PROBLEM SET
1 - According to the article on Thomas Truax, what name does he give his guitar?
2 - List every self-made instrument or drum machine that the article on Thomas Truax mentions by name, leaving out his guitar.

PASSAGE PROVIDED
>>>

Tim Hughes speaks to the rock eccentric who creates all his own instruments

Thomas Truax is one of rock’s great eccentrics. Endlessly inventive and creative, if it isn’t interesting, weird or beautiful, then Thomas admits he isn’t interested.

Juggling a guitar he calls ‘Hank’ with quirky homemade instruments made from chunks of scrap metal, gramophone parts and bits of bicycle, his looped avant-garde electronic post-rock indie-blues is impossible to categorise. It’s a mix which has made him not only irresistible to audiences, but to such creative types as Jarvis Cocker and David Lynch, both of whom he has collaborated with.

So what is it he does exactly? “You know that thing they have in school when you’re very young that they call Show and Tell?” he says. “What I do is kind of like that, but it’s a grown man instead of a kid, with somewhat compli-cated toys that he makes himself that make strange sounds. Then the ‘telling’ part gets into things beyond the things he’s showing and sometimes he takes out a guitar and starts howling and singing.

“I used to do magic shows for kids when I was a teenager. It was kind of a nightmare and often went wrong but I learned a lot and I think what I do now definitely had a lot to do with this past ambition.”

What is beyond doubt, is that it is unlike anything you’ve heard — or seen — before. He goes on: “I think after years of struggling with more traditional band-style musical goal-chasing, trying to figure out what the secrets are to doing it right, and making it, which was endlessly frustrating, I eventually had a kind of epiphany. It was a combination of realising that most of the music I admired tended not to be the most popular anyway, and that trying to figure out these secrets was much less worthwhile and enjoyable than just letting my imagination run wild and indulging in the kind of musical creativity that made me feel happy, forgetting what anyone else might think.

“This was the point where I noticed more people starting to take an interest. The lesson is just be yourself and you can’t help but be different, because people are like snowflakes. Everyone’s an individual, and that’s what fascinates us all about each other.”

Taking that individuality to its logical extreme, the New Yorker has turned to creating his own instruments — with names like the Scary Aerial, The Hornicator and drum machines called Mother Superior and Dr Pacemaker.

But why? “Though it can be beautiful, I was bored with the same old bass/ guitar/drums and felt repeatedly held back by trying to assemble multiple players for shows and rehearsals,” he explains. “So I decided to make my own band I could switch on and off at will.”

“I guess if there’s a problem for me, it’s maybe that standard arrangements with instruments and sounds have become a little too standardised. I guess I just get bored easily.

“All that said, I do spend a good amount of my sets playing a resonator guitar. People surprise me sometimes after shows when they say to me ‘hey, you played guitar tonight’ as if it was something new, but actually I started this whole thing years ago just playing guitar and singing, then added a self-made mechanical drum machine, and then more things. But, at the core of it I’ve got to admit I’m really just another singer-songwriter. Maybe with some bells and whistles added.”

How many creations does he own? “Maybe several dozen, but a lot of them never saw the light of day,” he says. “They’re locked in the basement of aborted experiments and bad ideas. You’ve got to fail a lot to succeed.”

And which is his favourite? “Well, they’re all like my children so I don’t really like to single out a favourite,” he smiles, “But if I had to it might be the Hornicator.

“The gramophone horn that eventually became the Hornicator had its own personality, so I started building on it as a separate entity.

<<<

DATASET RECORDS
>>>

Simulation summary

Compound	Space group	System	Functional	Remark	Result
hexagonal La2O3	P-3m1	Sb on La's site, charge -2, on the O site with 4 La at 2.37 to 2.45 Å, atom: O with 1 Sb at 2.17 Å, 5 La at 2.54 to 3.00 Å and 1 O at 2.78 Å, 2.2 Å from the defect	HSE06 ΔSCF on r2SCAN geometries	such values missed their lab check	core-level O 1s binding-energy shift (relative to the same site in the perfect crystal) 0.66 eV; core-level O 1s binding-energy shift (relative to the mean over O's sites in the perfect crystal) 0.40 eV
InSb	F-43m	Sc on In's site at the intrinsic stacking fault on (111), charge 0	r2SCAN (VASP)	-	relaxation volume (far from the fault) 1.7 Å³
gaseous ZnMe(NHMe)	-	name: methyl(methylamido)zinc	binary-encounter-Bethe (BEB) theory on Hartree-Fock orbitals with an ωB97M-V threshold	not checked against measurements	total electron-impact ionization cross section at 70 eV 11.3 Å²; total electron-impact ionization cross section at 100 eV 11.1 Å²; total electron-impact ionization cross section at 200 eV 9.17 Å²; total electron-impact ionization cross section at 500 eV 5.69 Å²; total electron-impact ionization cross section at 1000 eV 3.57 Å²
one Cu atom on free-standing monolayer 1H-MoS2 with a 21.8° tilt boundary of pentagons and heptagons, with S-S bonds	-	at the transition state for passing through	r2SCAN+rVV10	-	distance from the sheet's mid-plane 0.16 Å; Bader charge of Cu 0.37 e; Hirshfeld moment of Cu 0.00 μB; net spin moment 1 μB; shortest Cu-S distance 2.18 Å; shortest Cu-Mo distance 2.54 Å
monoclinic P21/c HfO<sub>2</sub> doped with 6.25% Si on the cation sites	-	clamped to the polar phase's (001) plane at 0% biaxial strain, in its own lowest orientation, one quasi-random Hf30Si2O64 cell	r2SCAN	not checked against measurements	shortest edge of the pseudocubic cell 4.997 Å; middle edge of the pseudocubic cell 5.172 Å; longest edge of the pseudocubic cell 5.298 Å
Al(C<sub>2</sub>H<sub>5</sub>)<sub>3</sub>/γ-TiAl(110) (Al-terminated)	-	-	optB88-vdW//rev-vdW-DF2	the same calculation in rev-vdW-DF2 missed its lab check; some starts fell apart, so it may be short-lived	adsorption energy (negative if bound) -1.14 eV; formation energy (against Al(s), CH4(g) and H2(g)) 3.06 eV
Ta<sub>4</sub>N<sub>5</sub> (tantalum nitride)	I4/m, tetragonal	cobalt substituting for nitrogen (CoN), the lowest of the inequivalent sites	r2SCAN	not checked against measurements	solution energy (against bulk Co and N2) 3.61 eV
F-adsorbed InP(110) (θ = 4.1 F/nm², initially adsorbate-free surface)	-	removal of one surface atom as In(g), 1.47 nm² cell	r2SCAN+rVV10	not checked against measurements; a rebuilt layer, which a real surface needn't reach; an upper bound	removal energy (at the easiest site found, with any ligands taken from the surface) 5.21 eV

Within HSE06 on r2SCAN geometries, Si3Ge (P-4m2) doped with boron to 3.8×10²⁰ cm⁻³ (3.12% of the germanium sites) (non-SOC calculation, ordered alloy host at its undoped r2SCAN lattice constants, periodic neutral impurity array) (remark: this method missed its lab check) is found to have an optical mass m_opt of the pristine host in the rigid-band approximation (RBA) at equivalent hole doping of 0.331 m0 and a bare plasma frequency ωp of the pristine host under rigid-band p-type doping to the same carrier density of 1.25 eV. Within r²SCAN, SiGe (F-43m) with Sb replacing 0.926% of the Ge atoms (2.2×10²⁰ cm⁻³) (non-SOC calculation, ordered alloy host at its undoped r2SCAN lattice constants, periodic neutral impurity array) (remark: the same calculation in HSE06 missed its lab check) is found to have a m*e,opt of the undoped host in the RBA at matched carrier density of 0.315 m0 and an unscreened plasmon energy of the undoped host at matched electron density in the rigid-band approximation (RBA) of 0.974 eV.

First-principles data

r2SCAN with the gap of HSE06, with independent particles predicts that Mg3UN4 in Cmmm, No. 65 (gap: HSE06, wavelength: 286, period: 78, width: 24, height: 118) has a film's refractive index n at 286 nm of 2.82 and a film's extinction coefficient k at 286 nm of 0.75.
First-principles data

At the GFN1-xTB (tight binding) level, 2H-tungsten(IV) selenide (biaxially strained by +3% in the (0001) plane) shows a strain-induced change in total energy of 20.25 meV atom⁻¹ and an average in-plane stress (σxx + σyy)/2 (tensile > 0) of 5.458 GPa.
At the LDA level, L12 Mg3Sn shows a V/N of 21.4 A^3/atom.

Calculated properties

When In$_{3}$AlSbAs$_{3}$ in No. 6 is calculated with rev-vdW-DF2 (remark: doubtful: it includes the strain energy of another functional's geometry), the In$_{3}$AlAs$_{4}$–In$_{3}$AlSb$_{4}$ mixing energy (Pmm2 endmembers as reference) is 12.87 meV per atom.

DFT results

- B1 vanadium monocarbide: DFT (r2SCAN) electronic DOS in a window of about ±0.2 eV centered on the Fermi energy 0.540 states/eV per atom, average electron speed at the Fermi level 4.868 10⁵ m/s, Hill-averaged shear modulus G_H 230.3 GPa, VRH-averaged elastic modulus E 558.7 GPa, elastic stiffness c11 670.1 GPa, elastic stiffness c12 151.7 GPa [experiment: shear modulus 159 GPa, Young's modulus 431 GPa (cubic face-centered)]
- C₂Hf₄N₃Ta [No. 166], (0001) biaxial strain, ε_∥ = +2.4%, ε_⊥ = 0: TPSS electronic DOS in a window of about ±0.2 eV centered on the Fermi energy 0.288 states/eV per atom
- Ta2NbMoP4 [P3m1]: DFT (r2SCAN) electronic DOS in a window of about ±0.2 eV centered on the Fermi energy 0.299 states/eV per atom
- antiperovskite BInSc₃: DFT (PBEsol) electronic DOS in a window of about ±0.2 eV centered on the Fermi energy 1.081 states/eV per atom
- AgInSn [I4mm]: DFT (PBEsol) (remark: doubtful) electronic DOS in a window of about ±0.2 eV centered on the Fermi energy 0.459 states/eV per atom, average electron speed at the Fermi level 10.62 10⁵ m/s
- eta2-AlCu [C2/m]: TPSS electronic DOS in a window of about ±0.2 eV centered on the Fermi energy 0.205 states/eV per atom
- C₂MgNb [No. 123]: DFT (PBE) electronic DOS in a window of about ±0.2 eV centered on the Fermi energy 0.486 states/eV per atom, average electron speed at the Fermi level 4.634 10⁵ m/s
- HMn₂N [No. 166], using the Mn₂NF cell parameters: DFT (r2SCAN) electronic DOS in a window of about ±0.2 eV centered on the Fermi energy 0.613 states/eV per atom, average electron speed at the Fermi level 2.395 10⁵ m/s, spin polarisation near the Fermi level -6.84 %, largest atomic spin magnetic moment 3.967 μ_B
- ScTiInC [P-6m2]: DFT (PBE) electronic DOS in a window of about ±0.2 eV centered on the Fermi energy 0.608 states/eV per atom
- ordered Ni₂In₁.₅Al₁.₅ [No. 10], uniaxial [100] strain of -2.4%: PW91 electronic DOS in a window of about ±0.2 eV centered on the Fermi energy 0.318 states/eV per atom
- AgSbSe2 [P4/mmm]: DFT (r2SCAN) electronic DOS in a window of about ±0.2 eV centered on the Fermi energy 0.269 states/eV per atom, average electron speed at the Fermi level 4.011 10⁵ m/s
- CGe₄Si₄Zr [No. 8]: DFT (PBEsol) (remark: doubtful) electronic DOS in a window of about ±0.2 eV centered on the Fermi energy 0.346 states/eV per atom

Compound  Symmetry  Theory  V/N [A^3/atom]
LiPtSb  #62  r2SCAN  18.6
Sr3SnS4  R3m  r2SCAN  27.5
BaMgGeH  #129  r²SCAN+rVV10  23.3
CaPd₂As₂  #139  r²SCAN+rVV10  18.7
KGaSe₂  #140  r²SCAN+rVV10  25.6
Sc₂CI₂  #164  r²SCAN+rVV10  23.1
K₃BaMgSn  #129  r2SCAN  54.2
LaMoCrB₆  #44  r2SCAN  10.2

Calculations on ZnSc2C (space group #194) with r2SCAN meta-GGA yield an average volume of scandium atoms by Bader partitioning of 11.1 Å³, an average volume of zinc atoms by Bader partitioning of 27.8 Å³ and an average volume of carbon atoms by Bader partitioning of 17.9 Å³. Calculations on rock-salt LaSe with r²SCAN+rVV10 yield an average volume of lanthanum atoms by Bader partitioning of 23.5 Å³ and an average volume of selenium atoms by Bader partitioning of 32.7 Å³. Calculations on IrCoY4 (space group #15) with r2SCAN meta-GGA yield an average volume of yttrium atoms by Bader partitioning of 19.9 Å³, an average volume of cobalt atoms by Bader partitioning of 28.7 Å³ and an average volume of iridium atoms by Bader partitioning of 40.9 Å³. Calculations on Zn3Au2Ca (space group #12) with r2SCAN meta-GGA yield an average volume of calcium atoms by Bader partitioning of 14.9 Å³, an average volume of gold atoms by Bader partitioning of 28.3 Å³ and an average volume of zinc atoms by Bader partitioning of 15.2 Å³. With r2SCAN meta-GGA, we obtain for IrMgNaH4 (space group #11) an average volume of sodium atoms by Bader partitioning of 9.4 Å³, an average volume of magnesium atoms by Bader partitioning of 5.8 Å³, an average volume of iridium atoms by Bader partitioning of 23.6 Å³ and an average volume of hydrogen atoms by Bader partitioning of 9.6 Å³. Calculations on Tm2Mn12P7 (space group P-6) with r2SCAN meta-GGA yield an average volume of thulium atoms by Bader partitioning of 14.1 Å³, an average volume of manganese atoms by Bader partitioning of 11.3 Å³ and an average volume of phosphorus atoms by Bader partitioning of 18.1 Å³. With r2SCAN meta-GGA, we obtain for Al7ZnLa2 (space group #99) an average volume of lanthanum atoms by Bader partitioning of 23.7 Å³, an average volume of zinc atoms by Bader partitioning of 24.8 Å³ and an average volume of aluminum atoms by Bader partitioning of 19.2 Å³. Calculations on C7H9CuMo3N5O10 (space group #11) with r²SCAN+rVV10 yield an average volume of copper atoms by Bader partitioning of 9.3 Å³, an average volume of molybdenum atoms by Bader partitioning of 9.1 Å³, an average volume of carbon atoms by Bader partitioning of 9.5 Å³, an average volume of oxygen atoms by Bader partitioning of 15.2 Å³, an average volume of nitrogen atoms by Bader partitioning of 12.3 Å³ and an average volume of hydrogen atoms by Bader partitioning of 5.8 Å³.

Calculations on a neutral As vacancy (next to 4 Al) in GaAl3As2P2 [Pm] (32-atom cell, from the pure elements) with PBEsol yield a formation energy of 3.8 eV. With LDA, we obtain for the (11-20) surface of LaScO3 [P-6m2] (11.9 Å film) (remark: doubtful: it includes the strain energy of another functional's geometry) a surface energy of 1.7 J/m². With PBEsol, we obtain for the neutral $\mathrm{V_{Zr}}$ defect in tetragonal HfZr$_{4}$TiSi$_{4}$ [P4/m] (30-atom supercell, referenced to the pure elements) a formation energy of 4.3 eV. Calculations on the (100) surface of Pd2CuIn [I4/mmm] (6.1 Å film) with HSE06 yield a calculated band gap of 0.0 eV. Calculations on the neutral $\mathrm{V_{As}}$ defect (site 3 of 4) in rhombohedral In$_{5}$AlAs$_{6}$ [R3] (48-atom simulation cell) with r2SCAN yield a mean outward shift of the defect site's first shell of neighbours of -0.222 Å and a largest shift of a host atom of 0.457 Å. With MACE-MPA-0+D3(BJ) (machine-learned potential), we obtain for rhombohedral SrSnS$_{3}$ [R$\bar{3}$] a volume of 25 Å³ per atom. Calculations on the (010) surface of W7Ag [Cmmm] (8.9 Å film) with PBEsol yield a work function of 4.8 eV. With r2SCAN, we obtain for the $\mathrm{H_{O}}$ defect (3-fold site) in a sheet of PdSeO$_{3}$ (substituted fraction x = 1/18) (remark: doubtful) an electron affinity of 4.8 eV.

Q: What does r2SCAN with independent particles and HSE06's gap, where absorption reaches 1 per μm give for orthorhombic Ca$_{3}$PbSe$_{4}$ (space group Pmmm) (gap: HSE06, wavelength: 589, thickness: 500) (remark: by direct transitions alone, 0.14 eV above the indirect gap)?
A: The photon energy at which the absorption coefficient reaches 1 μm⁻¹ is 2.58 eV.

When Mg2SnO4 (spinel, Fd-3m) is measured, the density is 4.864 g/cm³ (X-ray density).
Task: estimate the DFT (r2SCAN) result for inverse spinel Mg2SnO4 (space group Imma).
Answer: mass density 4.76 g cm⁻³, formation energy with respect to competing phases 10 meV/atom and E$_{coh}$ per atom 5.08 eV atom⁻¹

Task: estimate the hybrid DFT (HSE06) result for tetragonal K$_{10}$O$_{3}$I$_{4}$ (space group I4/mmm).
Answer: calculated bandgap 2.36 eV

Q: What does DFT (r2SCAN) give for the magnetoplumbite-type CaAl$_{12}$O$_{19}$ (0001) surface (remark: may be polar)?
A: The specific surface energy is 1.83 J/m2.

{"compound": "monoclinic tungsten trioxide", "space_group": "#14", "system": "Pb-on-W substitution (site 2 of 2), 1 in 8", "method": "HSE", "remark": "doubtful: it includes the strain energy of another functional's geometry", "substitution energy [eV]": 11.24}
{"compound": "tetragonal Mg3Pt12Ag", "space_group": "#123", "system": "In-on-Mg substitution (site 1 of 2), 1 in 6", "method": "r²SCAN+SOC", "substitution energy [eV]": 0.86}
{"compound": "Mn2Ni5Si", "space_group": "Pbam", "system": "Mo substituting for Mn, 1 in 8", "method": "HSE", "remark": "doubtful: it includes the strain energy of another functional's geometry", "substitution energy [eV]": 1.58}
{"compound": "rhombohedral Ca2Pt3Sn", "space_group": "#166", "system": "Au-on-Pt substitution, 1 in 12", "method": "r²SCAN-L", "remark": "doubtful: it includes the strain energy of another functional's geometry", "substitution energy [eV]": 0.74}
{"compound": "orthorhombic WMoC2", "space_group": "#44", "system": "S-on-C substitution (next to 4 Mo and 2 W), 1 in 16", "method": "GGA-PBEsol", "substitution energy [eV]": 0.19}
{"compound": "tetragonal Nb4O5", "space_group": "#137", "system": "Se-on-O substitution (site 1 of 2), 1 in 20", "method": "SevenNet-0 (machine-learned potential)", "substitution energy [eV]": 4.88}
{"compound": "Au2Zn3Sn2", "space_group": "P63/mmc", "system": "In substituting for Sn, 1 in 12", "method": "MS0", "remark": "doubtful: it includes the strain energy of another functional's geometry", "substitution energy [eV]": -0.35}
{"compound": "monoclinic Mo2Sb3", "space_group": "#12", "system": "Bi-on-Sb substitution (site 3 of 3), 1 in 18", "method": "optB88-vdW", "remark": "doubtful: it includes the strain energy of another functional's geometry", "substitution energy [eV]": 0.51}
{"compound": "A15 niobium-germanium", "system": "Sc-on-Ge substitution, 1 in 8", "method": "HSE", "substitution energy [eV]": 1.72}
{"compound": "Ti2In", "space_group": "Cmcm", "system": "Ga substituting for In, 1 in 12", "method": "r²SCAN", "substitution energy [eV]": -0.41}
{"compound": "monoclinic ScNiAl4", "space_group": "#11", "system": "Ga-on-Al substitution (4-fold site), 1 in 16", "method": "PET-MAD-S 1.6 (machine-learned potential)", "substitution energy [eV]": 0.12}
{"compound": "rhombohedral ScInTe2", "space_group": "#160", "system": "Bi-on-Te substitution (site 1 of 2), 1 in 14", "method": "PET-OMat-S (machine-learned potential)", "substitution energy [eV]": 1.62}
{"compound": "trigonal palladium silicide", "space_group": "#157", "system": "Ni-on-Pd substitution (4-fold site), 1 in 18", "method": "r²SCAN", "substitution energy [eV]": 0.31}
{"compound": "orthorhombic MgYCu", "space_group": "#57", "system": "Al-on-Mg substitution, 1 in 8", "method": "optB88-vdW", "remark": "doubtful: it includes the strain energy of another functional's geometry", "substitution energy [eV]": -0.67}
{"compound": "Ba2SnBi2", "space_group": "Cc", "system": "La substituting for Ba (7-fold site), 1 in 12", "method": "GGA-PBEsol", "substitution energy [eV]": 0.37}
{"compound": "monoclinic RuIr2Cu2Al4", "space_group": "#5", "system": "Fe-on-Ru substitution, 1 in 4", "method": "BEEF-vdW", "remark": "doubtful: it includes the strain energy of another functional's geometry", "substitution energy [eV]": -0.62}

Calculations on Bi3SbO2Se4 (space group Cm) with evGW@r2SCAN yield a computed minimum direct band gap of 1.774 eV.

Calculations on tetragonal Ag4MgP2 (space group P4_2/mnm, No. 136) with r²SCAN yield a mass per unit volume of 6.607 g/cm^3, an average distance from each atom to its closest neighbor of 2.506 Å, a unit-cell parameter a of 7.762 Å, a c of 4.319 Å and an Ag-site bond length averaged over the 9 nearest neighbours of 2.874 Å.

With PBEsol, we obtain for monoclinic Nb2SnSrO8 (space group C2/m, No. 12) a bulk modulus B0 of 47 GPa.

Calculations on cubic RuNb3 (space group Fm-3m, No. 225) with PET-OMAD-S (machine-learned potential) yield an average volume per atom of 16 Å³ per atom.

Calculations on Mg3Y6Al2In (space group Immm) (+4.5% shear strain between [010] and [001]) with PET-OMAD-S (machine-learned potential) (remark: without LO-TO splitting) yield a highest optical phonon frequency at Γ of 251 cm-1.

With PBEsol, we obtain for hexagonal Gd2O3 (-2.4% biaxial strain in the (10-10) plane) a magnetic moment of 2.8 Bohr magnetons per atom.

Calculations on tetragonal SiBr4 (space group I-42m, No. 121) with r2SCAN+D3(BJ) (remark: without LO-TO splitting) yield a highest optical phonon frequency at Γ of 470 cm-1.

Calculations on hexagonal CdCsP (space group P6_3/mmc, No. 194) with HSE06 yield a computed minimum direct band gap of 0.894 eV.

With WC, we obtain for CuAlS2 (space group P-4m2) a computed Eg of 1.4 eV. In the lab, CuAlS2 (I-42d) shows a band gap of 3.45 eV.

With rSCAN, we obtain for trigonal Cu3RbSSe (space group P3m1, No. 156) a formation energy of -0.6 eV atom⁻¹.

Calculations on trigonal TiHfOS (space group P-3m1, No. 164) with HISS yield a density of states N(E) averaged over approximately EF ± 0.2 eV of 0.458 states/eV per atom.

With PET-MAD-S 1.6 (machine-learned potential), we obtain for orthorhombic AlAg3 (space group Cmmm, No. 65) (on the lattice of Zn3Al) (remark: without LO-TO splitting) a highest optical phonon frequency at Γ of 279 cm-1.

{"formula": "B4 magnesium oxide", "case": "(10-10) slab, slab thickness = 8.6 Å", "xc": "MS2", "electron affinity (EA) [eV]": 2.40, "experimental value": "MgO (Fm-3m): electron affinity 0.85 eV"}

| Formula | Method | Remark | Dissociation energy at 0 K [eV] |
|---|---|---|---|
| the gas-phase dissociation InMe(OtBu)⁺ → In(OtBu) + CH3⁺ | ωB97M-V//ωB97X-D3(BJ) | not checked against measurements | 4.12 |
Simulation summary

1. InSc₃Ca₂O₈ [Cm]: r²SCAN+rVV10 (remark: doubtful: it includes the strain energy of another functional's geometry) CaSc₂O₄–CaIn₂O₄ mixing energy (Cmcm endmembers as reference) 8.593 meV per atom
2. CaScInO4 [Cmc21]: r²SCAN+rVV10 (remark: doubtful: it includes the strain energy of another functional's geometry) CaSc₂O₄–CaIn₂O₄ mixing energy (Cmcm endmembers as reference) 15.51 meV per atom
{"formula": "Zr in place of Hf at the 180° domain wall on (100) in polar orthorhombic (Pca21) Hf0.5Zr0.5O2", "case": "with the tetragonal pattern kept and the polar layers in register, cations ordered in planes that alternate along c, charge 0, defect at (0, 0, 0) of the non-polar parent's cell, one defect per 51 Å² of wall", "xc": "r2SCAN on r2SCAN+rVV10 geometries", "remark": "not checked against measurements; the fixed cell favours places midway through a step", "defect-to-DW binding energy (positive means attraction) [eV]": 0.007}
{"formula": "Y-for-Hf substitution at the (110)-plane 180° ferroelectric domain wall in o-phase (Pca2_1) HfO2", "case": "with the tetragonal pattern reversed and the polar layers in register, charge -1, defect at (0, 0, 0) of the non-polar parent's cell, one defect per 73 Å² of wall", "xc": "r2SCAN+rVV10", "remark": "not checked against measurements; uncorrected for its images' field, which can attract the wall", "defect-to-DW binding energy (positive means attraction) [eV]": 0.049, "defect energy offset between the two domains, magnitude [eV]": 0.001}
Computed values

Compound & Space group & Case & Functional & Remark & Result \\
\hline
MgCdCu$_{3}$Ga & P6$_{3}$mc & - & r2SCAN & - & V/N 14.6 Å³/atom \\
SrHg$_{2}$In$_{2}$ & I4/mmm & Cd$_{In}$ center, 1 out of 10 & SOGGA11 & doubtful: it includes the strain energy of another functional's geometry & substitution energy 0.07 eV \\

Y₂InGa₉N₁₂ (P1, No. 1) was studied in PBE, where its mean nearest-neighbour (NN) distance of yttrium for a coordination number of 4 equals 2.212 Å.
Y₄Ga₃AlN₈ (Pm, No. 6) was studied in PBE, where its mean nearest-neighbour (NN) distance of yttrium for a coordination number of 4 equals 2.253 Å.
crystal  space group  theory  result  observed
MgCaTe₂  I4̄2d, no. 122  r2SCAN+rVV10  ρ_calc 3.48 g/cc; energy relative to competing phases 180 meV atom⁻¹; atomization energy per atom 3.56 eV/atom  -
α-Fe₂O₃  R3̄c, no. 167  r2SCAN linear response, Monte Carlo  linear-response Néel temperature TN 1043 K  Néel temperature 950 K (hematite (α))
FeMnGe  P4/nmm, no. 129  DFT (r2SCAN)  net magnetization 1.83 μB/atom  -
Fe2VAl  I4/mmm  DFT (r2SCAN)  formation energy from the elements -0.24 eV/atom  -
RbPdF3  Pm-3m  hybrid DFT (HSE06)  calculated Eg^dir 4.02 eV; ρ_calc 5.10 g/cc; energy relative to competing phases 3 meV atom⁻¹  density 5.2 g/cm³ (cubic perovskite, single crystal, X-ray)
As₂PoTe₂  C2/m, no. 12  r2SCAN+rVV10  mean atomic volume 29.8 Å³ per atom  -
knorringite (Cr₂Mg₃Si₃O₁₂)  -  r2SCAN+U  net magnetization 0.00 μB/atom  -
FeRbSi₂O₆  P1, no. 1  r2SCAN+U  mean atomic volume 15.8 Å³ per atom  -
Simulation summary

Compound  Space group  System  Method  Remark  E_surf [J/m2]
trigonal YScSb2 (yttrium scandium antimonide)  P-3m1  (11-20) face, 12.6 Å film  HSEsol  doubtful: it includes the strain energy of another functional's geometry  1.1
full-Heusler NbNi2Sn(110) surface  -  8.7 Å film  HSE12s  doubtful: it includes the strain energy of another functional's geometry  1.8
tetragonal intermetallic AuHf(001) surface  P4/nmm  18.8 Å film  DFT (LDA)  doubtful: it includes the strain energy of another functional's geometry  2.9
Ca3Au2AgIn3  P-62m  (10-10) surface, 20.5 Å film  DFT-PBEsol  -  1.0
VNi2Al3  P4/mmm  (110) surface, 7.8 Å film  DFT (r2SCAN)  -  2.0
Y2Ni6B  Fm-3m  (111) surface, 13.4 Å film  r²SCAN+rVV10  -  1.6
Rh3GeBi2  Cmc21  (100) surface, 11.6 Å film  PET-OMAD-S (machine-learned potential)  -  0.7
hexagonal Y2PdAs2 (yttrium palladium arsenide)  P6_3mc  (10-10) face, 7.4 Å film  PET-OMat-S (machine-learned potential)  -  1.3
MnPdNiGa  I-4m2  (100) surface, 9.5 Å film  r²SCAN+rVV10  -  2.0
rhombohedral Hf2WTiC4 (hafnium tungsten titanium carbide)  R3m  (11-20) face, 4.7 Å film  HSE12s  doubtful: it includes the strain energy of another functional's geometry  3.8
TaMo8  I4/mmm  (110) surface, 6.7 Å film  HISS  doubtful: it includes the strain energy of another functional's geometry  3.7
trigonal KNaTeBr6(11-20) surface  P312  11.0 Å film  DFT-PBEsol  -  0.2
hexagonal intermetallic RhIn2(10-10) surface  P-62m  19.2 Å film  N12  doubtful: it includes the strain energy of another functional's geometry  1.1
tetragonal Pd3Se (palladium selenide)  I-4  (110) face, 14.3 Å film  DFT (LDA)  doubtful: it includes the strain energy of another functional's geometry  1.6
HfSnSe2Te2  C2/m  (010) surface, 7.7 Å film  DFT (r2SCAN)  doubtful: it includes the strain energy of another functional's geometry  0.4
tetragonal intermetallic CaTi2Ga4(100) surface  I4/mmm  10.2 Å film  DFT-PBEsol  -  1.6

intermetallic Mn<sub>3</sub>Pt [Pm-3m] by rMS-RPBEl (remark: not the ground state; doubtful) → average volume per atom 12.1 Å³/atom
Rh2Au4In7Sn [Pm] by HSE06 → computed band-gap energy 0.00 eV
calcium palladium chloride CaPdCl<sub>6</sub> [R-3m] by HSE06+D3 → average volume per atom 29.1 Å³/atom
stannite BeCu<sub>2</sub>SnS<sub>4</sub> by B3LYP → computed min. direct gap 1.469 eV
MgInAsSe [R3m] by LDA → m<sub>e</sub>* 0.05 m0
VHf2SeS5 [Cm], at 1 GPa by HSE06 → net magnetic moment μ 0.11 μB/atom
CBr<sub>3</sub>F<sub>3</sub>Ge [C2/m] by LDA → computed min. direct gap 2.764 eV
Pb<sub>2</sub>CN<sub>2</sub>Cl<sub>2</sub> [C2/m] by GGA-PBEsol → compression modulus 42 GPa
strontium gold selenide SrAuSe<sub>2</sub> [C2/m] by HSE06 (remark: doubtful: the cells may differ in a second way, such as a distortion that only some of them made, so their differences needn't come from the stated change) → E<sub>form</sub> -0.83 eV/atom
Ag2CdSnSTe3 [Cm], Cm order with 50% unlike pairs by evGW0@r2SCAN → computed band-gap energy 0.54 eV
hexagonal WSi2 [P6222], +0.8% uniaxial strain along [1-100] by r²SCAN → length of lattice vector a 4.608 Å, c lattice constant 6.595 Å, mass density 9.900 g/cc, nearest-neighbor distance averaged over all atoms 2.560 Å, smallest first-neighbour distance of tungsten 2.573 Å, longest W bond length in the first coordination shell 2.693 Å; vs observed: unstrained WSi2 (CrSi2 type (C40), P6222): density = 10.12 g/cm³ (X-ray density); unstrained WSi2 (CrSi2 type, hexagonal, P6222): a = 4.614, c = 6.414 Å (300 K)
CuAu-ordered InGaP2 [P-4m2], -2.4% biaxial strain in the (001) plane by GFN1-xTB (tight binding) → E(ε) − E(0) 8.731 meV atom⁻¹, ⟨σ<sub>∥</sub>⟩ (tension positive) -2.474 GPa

<<<

ANSWERS TO THE TASKS
1 - Hank

2 - The Scary Aerial, the Hornicator, Mother Superior and Dr Pacemaker.